Older workers -- defined as those over the age of 55 -- account for an ever-increasing segment of the American labor force. As they grow in numbers, however, older workers are also particularly vulnerable to job dislocation, in part because rapid economic globalization has eliminated millions of jobs in manufacturing and other traditional fields of employment.
Older workers are also becoming a growing share of the long-term and very long-term unemployed, a trend that started before the recent recession and has steadily advanced. Between 2007 and 2011, the proportion of unemployed workers over 50 who were jobless for six months or more jumped from 24 percent to 54 percent. Against this backdrop, the assistance offered by the Senior Community Service Employment Program (SCSEP) is of particularly timely importance.

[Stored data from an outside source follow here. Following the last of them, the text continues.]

["O", 0.1808, 0.6308, 0.8114], ["O", 0.1692, 0.0785, 0.8427], ["O", 0.3291, 0.2542, 0.8434], ["O", 0.8056, 0.573, 0.5096], ["Si", 0.6735, 0.3399, 0.8832], ["Si", 0.3314, 0.4416, 0.606], ["N", 0.3968, 0.7787, 0.7373], ["N", 0.0091, 0.1883, 0.6045], ["N", 0.0804, 0.8483, 0.8357], ["O", 0.5832, 0.8187, 0.8584], ["N", 0.1815, 0.6127, 0.7231], ["O", 0.7223, 0.7371, 0.4603], ["Si", 0.2422, 0.7519, 0.7247], ["O", 0.8853, 0.8868, 0.4313], ["Si", 0.1391, 0.6839, 0.4993], ["O", 0.7505, 0.2543, 0.4734], ["Si", 0.9917, 0.0308, 0.5779], ["Si", 0.6751, 0.6252, 0.4889], ["O", 0.1923, 0.1452, 0.7587], ["N", 0.2378, 0.1478, 0.9168], ["N", 0.9039, 0.9664, 0.6149], ["La", 0.4615, 0.4173, 0.8243], ["O", 0.499, 0.0402, 0.4671], ["O", 0.509, 0.9066, 0.6693], ["La", 0.7851, 0.708, 0.6032], ["O", 0.9609, 0.0866, 0.6906], ["Si", 0.6285, 0.596, 0.9171], ["Si", 0.0964, 0.6029, 0.9291], ["Si", 0.3911, 0.8958, 0.6998], ["N", 0.3789, 0.9061, 0.5947], ["O", 0.9522, 0.7162, 0.7717], ["Si", 0.863, 0.5403, 0.8783], ["Si", 0.8438, 0.0161, 0.8018], ["La", 0.3285, 0.9942, 0.7958], ["N", 0.7637, 0.1254, 0.7774], ["O", 0.6116, 0.7913, 0.7752], ["O", 0.822, 0.616, 0.6722], ["O", 0.4103, 0.3787, 0.4368], ["O", 0.3614, 0.3594, 0.9808], ["Si", 0.3582, 0.0543, 0.9327], ["Si", 0.1647, 0.2217, 0.6287], ["Si", 0.9068, 0.5752, 0.7799], ["Si", 0.5416, 0.3584, 0.6571], ["N", 0.7705, 0.6439, 0.899], ["N", 0.744, 0.1721, 0.5587], ["La", 0.4437, 0.2067, 0.5071], ["N", 0.9941, 0.2474, 0.9406], ["O", 0.6772, 0.2575, 0.9256], ["Si", 0.6713, 0.1739, 0.6038], ["Si", 0.0334, 0.8353, 0.7837], ["O", 0.5854, 0.6748, 0.523], ["La", 0.0009, 0.2064, 0.7432], ["N", 0.6284, 0.2667, 0.8408], ["O", 0.6386, 0.3789, 0.5297], ["O", 0.1646, 0.6801, 0.8932], ["N", 0.7668, 0.179, 0.65], ["Si", 0.4547, 0.8166, 0.8861], ["O", 0.086, 0.2917, 0.8675], ["Si", 0.0567, 0.9915, 0.8584], ["Si", 0.6184, 0.8849, 0.8147], ["O", 0.3538, 0.8546, 0.4362], ["Si", 0.2015, 0.7356, 0.8486], ["O", 0.3114, 0.9641, 0.9691], ["O", 0.6066, 0.8157, 0.6023], ["O", 0.8764, 0.5597, 0.8282], ["O", 0.9689, 0.4711, 0.4601], ["Si", 0.2764, 0.0169, 0.583], ["N", 0.1487, 0.6515, 0.4456], ["N", 0.5892, 0.3092, 0.6091], ["N", 0.5905, 0.4709, 0.8877], ["O", 0.2267, 0.0864, 0.6267], ["N", 0.5493, 0.0192, 0.8046], ["O", 0.4185, 0.4442, 0.6494], ["O", 0.6432, 0.5524, 0.5935], ["O", 0.4906, 0.5736, 0.7795], ["Si", 0.1719, 0.5389, 0.7703], ["La", 0.3219, 0.2676, 0.7255], ["Si", 0.7601, 0.2829, 0.5248], ["O", 0.0194, 0.7027, 0.9558], ["O", 0.0035, 0.6419, 0.6089], ["O", 0.0521, 0.8059, 0.5037], ["O", 0.6683, 0.0206, 0.9034], ["N", 0.9994, 0.5049, 0.9034], ["N", 0.0615, 0.5716, 0.5284], ["O", 0.4972, 0.2378, 0.6821], ["La", 0.6129, 0.0896, 0.714], ["O", 0.1505, 0.2835, 0.6745], ["La", 0.8065, 0.8641, 0.904], ["O", 0.2623, 0.3096, 0.6036], ["Si", 0.9437, 0.3279, 0.5849], ["N", 0.3421, 0.7936, 0.8502], ["Si", 0.0606, 0.9521, 0.512], ["La", 0.0329, 0.5261, 0.6716], ["O", 0.3949, 0.0278, 0.7234], ["O", 0.4772, 0.1487, 0.9496], ["Si", 0.2134, 0.2073, 0.8678], ["O", 0.0576, 0.42, 0.5945], ["N", 0.672, 0.4169, 0.6818], ["O", 0.0403, 0.0028, 0.9086], ["O", 0.1618, 0.8419, 0.7575], ["La", 0.4205, 0.7019, 0.565], ["O", 0.2743, 0.7075, 0.5153], ["N", 0.1366, 0.9847, 0.5583], ["O", 0.1963, 0.5252, 0.9553], ["N", 0.5153, 0.7193, 0.9267], ["O", 0.3453, 0.1165, 0.554], ["Si", 0.7962, 0.3337, 0.6627], ["O", 0.5823, 0.0585, 0.6146]]}, "structure_after_r2scan": {"lattice_angstrom": [[10.88, 0.0, 0.0], [0.0, 10.88, 0.0], [0.0, 0.0, 32.16]], "sites_fractional": [["Si", 0.9974, 0.9735, 0.4245], ["Si", 0.2818, 0.2837, 0.4237], ["Si", 0.0412, 0.5483, 0.4231], ["Si", 0.2553, 0.7492, 0.4183], ["Si", 0.4523, 0.9701, 0.4268], ["Si", 0.7602, 0.2479, 0.4246], ["Si", 0.5026, 0.4824, 0.4236], ["Si", 0.7758, 0.7864, 0.4179], ["Si", 0.1365, 0.3917, 0.3834], ["Si", 0.3694, 0.1247, 0.3821], ["Si", 0.1293, 0.8738, 0.3777], ["Si", 0.3883, 0.6225, 0.3813], ["Si", 0.634, 0.3706, 0.3812], ["Si", 0.8904, 0.125, 0.3849], ["Si", 0.6175, 0.8867, 0.3831], ["Si", 0.8849, 0.6358, 0.3807], ["Si", 0.0076, 0.26, 0.3409], ["Si", 0.2503, 0.0044, 0.3373], ["Si", 0.0027, 0.7533, 0.3359], ["Si", 0.2578, 0.5051, 0.3378], ["Si", 0.501, 0.2446, 0.3392], ["Si", 0.75, 0.0064, 0.3402], ["Si", 0.5059, 0.7537, 0.3387], ["Si", 0.7587, 0.5037, 0.3395], ["Si", 0.125, 0.125, 0.296], ["Si", 0.375, 0.375, 0.296], ["Si", 0.125, 0.625, 0.296], ["Si", 0.375, 0.875, 0.296], ["Si", 0.625, 0.125, 0.296], ["Si", 0.875, 0.375, 0.296], ["Si", 0.625, 0.625, 0.296], ["Si", 0.875, 0.875, 0.296], ["Si", 0.0, 0.0, 0.2537], ["Si", 0.25, 0.25, 0.2537], ["Si", 0.0, 0.5, 0.2537], ["Si", 0.25, 0.75, 0.2537], ["Si", 0.5, 0.0, 0.2537], ["Si", 0.75, 0.25, 0.2537], ["Si", 0.5, 0.5, 0.2537], ["Si", 0.75, 0.75, 0.2537], ["Si", 0.125, 0.375, 0.2114], ["Si", 0.375, 0.125, 0.2114], ["Si", 0.125, 0.875, 0.2114], ["Si", 0.375, 0.625, 0.2114], ["Si", 0.625, 0.375, 0.2114], ["Si", 0.875, 0.125, 0.2114], ["Si", 0.625, 0.875, 0.2114], ["Si", 0.875, 0.625, 0.2114], ["Si", 0.0, 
[-7.568, 11.455, -14.099], [-4.742, 7.36, -13.896], [-2.155, 3.261, -14.073], [-9.94, 4.662, -13.441], [-7.365, 8.699, -13.381], [1.862, 8.569, -13.43], [-2.195, 6.131, -13.337], [-4.504, 4.575, -13.282], [0.351, 2.062, -13.352], [1.814, 4.622, -13.247], [-5.141, 10.45, -13.076], [-0.695, 8.24, -13.172], [-6.851, 6.337, -13.001], [-6.432, 3.398, -12.222], [-2.981, 8.842, -12.172], [2.912, 6.524, -11.908], [-8.316, 4.838, -11.848], [-0.876, 3.91, -12.022], [0.077, 6.172, -11.665], [-4.335, 2.107, -11.642], [-3.788, 6.137, -11.411], [-1.027, 1.123, -11.393], [-10.833, 4.276, -11.334], [-6.922, 9.83, -11.263], [-5.688, 7.662, -11.088], [-4.907, 10.333, -10.035], [-1.744, 6.045, -9.947], [-2.13, 9.868, -9.91], [-6.98, 5.899, -9.916], [1.698, 6.14, -9.859], [-2.64, 2.043, -9.824], [-9.55, 5.988, -9.817], [-5.875, 8.374, -8.691], [-10.027, 3.966, -8.538], [2.004, 4.071, -8.59], [-6.111, 3.958, -8.594], [-2.012, 4.035, -8.535], [-1.961, 7.956, -8.418], [1.882, 8.091, -8.41], [-7.949, 8.093, -7.233], [-8.048, 12.033, -7.141], [-4.056, 4.06, -7.154], [-4.021, 7.985, -7.108], [0.009, 3.957, -7.117], [-8.033, 3.962, -7.059], [-0.032, 8.012, -6.944], [0.011, 1.977, -5.68], [-0.003, 5.956, -5.651], [-8.012, 6.058, -5.734], [-8.03, 10.033, -5.699], [-4.027, 2.062, -5.67], [-4.031, 6.008, -5.667], [-4.014, 9.987, -5.661], [-6.02, 10.033, -4.257], [-10.033, 6.02, -4.257], [-6.02, 2.007, -4.257], [-6.02, 6.02, -4.257], [2.007, 6.02, -4.257], [-2.007, 2.007, -4.257], [-2.007, 6.02, -4.257], [-10.033, 4.013, -2.838], [-10.033, 8.027, -2.838], [-6.02, 4.013, -2.838], [-6.02, 8.027, -2.838], [2.007, 8.027, -2.838], [-2.007, 4.013, -2.838], [-2.007, 8.027, -2.838], [-4.013, 8.027, -1.419], [-8.027, 4.013, -1.419], [0.0, 8.027, -1.419], [-4.013, 4.013, -1.419], [-8.027, 8.027, -1.419], [0.0, 0.0, -1.419], [0.0, 4.013, -1.419], [-4.013, 10.033, 0.0], [-8.027, 6.02, 0.0], [-4.013, 2.007, 0.0], [-4.013, 6.02, 0.0], [-8.027, 10.033, 0.0], [0.0, 2.007, 0.0], [0.0, 6.02, 0.0], [-2.007, 6.02, 1.419], [-6.02, 2.007, 1.419], [2.007, 6.02, 1.419], [-2.007, 2.007, 1.419], [-6.02, 6.02, 1.419], [-6.02, 10.033, 1.419], [-10.033, 6.02, 1.419], [-2.007, 8.027, 2.838], [-6.02, 4.013, 2.838], [2.007, 8.027, 2.838], [-2.007, 4.013, 2.838], [-6.02, 8.027, 2.838], [-10.033, 4.013, 2.838], [-10.033, 8.027, 2.838], [0.0, 4.013, 4.257], [0.0, 8.027, 4.257], [-8.027, 8.027, 4.257], [0.0, 0.0, 4.257], [-4.013, 4.013, 4.257], [-4.013, 8.027, 4.257], [-8.027, 4.013, 4.257], [-0.029, 6.01, 5.663], [-3.997, 2.034, 5.662], [-8.037, 10.031, 5.691], [0.009, 2.004, 5.663], [-4.016, 6.02, 5.704], [-4.058, 10.035, 5.676], [-8.02, 6.003, 5.694], [-6.033, 2.099, 7.021], [-10.047, 5.933, 7.096], [-1.997, 6.056, 7.127], [1.965, 6.018, 7.075], [-1.983, 2.051, 7.089], [-6.024, 6.011, 7.15], [-6.048, 9.979, 7.159], [-1.926, 8.152, 8.419], [-9.937, 7.965, 8.437], [1.858, 8.059, 8.468], [-2.021, 4.06, 8.592], [-6.082, 4.02, 8.586], [-10.166, 3.951, 8.609], [-6.023, 7.972, 8.632], [-3.892, 8.395, 9.783], [0.145, 3.694, 9.885], [-0.038, 8.454, 9.971], [-4.055, 3.683, 9.937], [-8.125, 3.799, 10.062], [-8.071, 7.943, 10.051], [3.712, 7.58, 9.933], [-10.401, 3.705, 11.422], [-1.593, 4.957, 11.172], [1.109, 5.393, 11.666], [-4.049, 9.991, 11.583], [0.507, 1.906, 11.55], [-2.886, 6.994, 11.597], [-8.498, 9.779, 11.595], [-3.858, 2.102, 11.784], [-6.667, 6.18, 12.079], [-0.074, 7.387, 12.19], [-4.414, 4.87, 12.093], [-9.052, 7.139, 12.317], [-1.367, 0.43, 12.252], [-6.279, 9.411, 12.65], [-6.152, 3.122, 12.882], [-8.281, 4.482, 12.948], [-0.098, 3.778, 13.202], [-4.781, 7.442, 13.183], [-2.264, 8.7, 13.325], [-2.566, 3.708, 13.398], [0.908, 8.758, 13.51], [-8.611, 8.803, 13.586], [-10.927, 5.388, 13.876], [-1.942, 6.017, 13.863], [2.13, 6.321, 14.081], [-4.652, 10.092, 14.303], [-4.29, 2.373, 14.497], [-6.978, 6.411, 14.581], [-9.735, 3.775, 14.583], [-3.102, 7.418, 14.885], [0.361, 3.058, 15.039], [-7.18, 9.114, 15.072], [-9.534, 7.63, 15.043], [-0.088, 7.719, 15.092], [-1.607, 0.966, 15.007], [-4.335, 5.152, 15.055], [-6.69, 3.719, 15.249], [-2.424, 9.111, 16.049], [-8.995, 5.085, 15.993], [0.243, 5.052, 15.844], [-4.827, 7.733, 16.005], [-7.355, 11.647, 15.951], [-2.027, 3.577, 15.897], [1.698, 7.295, 16.183], [-4.928, 3.435, 16.334], [-7.702, 7.401, 16.357], [-2.307, 6.431, 16.714], [-4.964, 10.454, 16.917], [0.407, 2.293, 16.865], [-3.869, 1.728, 17.165], [-6.5, 5.772, 17.217], [2.836, 5.731, 17.009], [-3.865, 8.878, 17.64], [-10.442, 4.708, 17.576], [-1.143, 4.843, 17.475], [-1.42, 0.439, 17.799], [-4.014, 4.524, 17.86], [-6.757, 8.532, 17.909], [0.247, 7.067, 17.829], [-6.379, 3.108, 17.984], [-9.091, 7.096, 17.928], [-4.425, 7.111, 18.726], [-7.123, 11.101, 18.738], [-1.736, 3.06, 18.64], [-2.048, 8.485, 18.742], [-8.709, 4.491, 18.773], [0.633, 4.465, 18.645], [0.863, 8.837, 19.016], [-5.774, 4.837, 19.107], [-8.524, 8.882, 19.058], [-1.805, 5.731, 19.45], [-4.467, 9.762, 19.586], [0.876, 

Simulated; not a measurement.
{"material": "amorphous Ge₂₆Ag₇Se₄₅Te₂₂", "nominal_atomic_percent": {"Ag": 7.0, "Ge": 26.0, "Se": 45.0, "Te": 22.0}, "how_its_cells_were_made": "The learned potential PET-MAD-S 1.6 cooled 6 melts of about 100 atoms (starting temperature 1000 to 1100 K) at 7.5 to 8.3 K/ps, under 1 GPa and with its pressure corrected to DFT's, to 45% of their starting temperature, and then to 300 K in a few ps. VASP, in r²SCAN+rVV10 without spin, then relaxed each glass's atoms and volume at 0 K. The melts were cooled under a load, which was chosen to bring six trial glasses near their measured densities. So fast a quench leaves more disorder than a real glass has, and the composition may really crystallise or unmix.", "cell": "Number 1 of 6. One cell's values scatter about the glass's.", "atoms_in_the_cell": {"Ag": 6, "Ge": 26, "Se": 45, "Te": 22}, "structure": {"method": "A learned potential's quench, last relaxed in r²SCAN+rVV10 by our DFT code.", "cubic_cell_side_angstrom": 14.34, "positions_angstrom": {"Ag": [[13.28, 5.84, 3.15], [6.07, 12.77, 0.8], [7.18, 8.86, 12.35], [12.19, 7.52, 8.28], [7.52, 1.98, 2.59], [5.48, 6.84, 4.69]], "Ge": [[3.94, 9.43, 6.21], [14.07, 5.21, 11.52], [1.18, 10.68, 12.99], [10.45, 8.35, 12.38], [4.35, 2.48, 5.51], [1.41, 1.35, 6.28], [1.75, 3.74, 1.15], [10.49, 11.59, 0.23], [3.18, 13.55, 12.37], [3.72, 2.32, 12.62], [13.96, 4.31, 0.16], [13.32, 0.43, 9.1], [8.57, 13.22, 2.85], [13.51, 8.98, 4.86], [9.57, 2.66, 8.58], [7.91, 3.14, 6.08], [7.24, 2.4, 12.87], [13.75, 1.59, 2.76], [4.27, 9.48, 0.43], [11.54, 11.66, 3.54], [11.15, 9.18, 2.6], [11.67, 3.95, 8.8], [3.07, 11.07, 9.34], [7.41, 9.16, 6.42], [9.78, 13.93, 13.82], [7.57, 5.3, 13.93]], "Se": [[14.06, 3.06, 12.47], [9.88, 1.81, 6.38], [11.95, 5.69, 10.45], [8.5, 11.2, 1.66], [1.52, 8.17, 10.23], [13.96, 6.48, 13.53], [13.63, 1.75, 5.16], [5.71, 6.62, 12.95], [1.57, 12.62, 14.18], [9.89, 0.59, 1.73], [6.72, 7.94, 8.36], [5.6, 2.78, 11.22], [10.86, 6.91, 14.26], [7.79, 7.99, 4.49], [6.4, 14.01, 3.09], [11.19, 8.58, 5.02], [3.17, 4.37, 13.73], [2.19, 8.72, 13.89], [5.74, 10.9, 6.3], [6.45, 3.39, 0.56], [8.98, 4.01, 12.46], [1.05, 14.06, 8.04], [7.52, 0.02, 13.1], [3.11, 0.51, 4.86], [8.93, 1.07, 10.15], [6.65, 12.08, 10.15], [6.25, 1.5, 6.48], [13.15, 10.32, 13.23], [12.67, 8.82, 11.43], [9.2, 10.57, 7.2], [11.37, 5.29, 6.77], [7.9, 4.11, 4.0], [5.11, 7.2, 0.83], [2.24, 1.27, 11.18], [2.1, 10.59, 7.17], [0.51, 12.14, 2.5], [1.48, 1.41, 1.54], [1.05, 11.39, 10.62], [3.3, 8.74, 4.01], [9.88, 12.85, 4.8], [4.19, 0.66, 14.22], [13.73, 2.79, 8.78], [9.46, 10.47, 12.66], [8.97, 7.53, 10.78], [8.14, 4.51, 8.04]], "Te": [[13.1, 13.81, 11.55], [12.14, 3.63, 1.94], [8.62, 13.05, 8.82], [1.77, 5.63, 9.96], [2.15, 5.11, 3.29], [2.64, 3.46, 7.18], [10.71, 9.63, 9.17], [12.82, 11.26, 8.12], [4.52, 13.22, 9.31], [8.59, 7.18, 1.08], [3.94, 8.98, 10.59], [4.55, 7.09, 7.33], [11.49, 1.31, 12.82], [5.51, 11.0, 13.15], [11.58, 13.64, 7.48], [13.77, 5.19, 5.85], [0.39, 7.64, 6.81], [13.85, 8.4, 2.36], [4.89, 4.34, 3.62], [12.73, 13.53, 1.85], [4.44, 10.76, 2.66], [13.81, 11.69, 4.98]]}}, "density": {"method": "The volume that VASP's r²SCAN+rVV10 gave after the learned potential's quench.", "known_error": "It was about 4% under the measured density in 32 chalcogenide glasses and films.", "g_per_cm3": 5.01}, "thermal_conductivity": {"method": "Calculated by the harmonic theory of Allen and Feldman, in r²SCAN+rVV10 without spin, by our plane-wave PAW DFT code. That relaxed the cell's atoms again at its volume, to 0.003 eV/Å, and found its force constants by perturbation theory, at 420 eV and Γ. They were interpolated to 4×4×4 wavevectors, with the long-ranged forces of the Born charges. A mode's diffusivity sums its couplings to the others by the heat flux, and we gave that sum's delta function a Gaussian's standard deviation of 0.36 meV, which is four spacings of the lower half of the modes. The modes have Bose–Einstein statistics, and the structure is frozen at every temperature. Anharmonicity, the long free paths of sound waves, any electrons' heat and a film's interfaces are left out.", "known_error": "It usually reads low, and it failed its check on changes. For about 35 chalcogenide glasses and films at room temperature, it gave a median of about 0.75 of the measured value, and 0.6 to 1.15 for eight in ten. Most bulk selenides read about 0.7, as did Ge₂Sb₂Te₅, the best-measured film, while one laboratory's films and two Te-rich glasses mostly read high. It followed the changes among bulk Ge–Ga–Se glasses, but among like tellurides it did worse than assuming none. Other temperatures are unchecked, and many such glasses soften or crystallise below 600 K.", "at_300_k_w_per_m_k": 0.147, "along_x_y_and_z_at_300_k_w_per_m_k": [0.162, 0.145, 0.135], "by_temperature_w_per_m_k": {"100 K": 0.135, "150 K": 0.142, "200 K": 0.145, "250 K": 0.146, "300 K": 0.147, "400 K": 0.148, "500 K": 0.148, "600 K": 0.149}}, "dielectric_response": {"method": "Perturbation theory in r²SCAN+rVV10 by our DFT code, on one shifted k-point, with the ions' part from the harmonic modes at Γ. One soft mode can dominate that part in a cell.", "known_error": "These weren't checked against measurements, and defect levels in a quenched cell's gap can inflate them. In 99 chalcogenide cells the electronic constant was a median 6% above that of a method in VASP, and the static one 9%. In this cell, the program warned that the k-points may be too few for this response.", "electronic_dielectric_constant": 10.9, "static_dielectric_constant": 18.2, "mean_born_charges_e": {"Ag": 0.88, "Ge": 2.32, "Se": -1.48, "Te": 0.05}}, "run_times": ["r²SCAN+rVV10 relaxation, perturbation theory with a field and Allen–Feldman sums in our DFT code (99 atoms): 4,252 s on 16 vCPUs (AMD EPYC)."]}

SCSEP was established in 1965 and incorporated under the Older Americans Act (OAA) in 1973. Operated by the U.S. Department of Labor's Employment and Training Administration (ETA), SCSEP provides subsidized minimum-wage, part-time community service assignments for low-income persons age 55 or older who would otherwise have poor employment prospects.
Over its 46-year history, SCSEP has responded to the fact that older workers tend to have more difficulty than younger workers in finding new jobs when they become unemployed because of their greater likelihood as a group to have lower levels of formal education and obsolete skills, and because many employers hold negative stereotypes of older workers.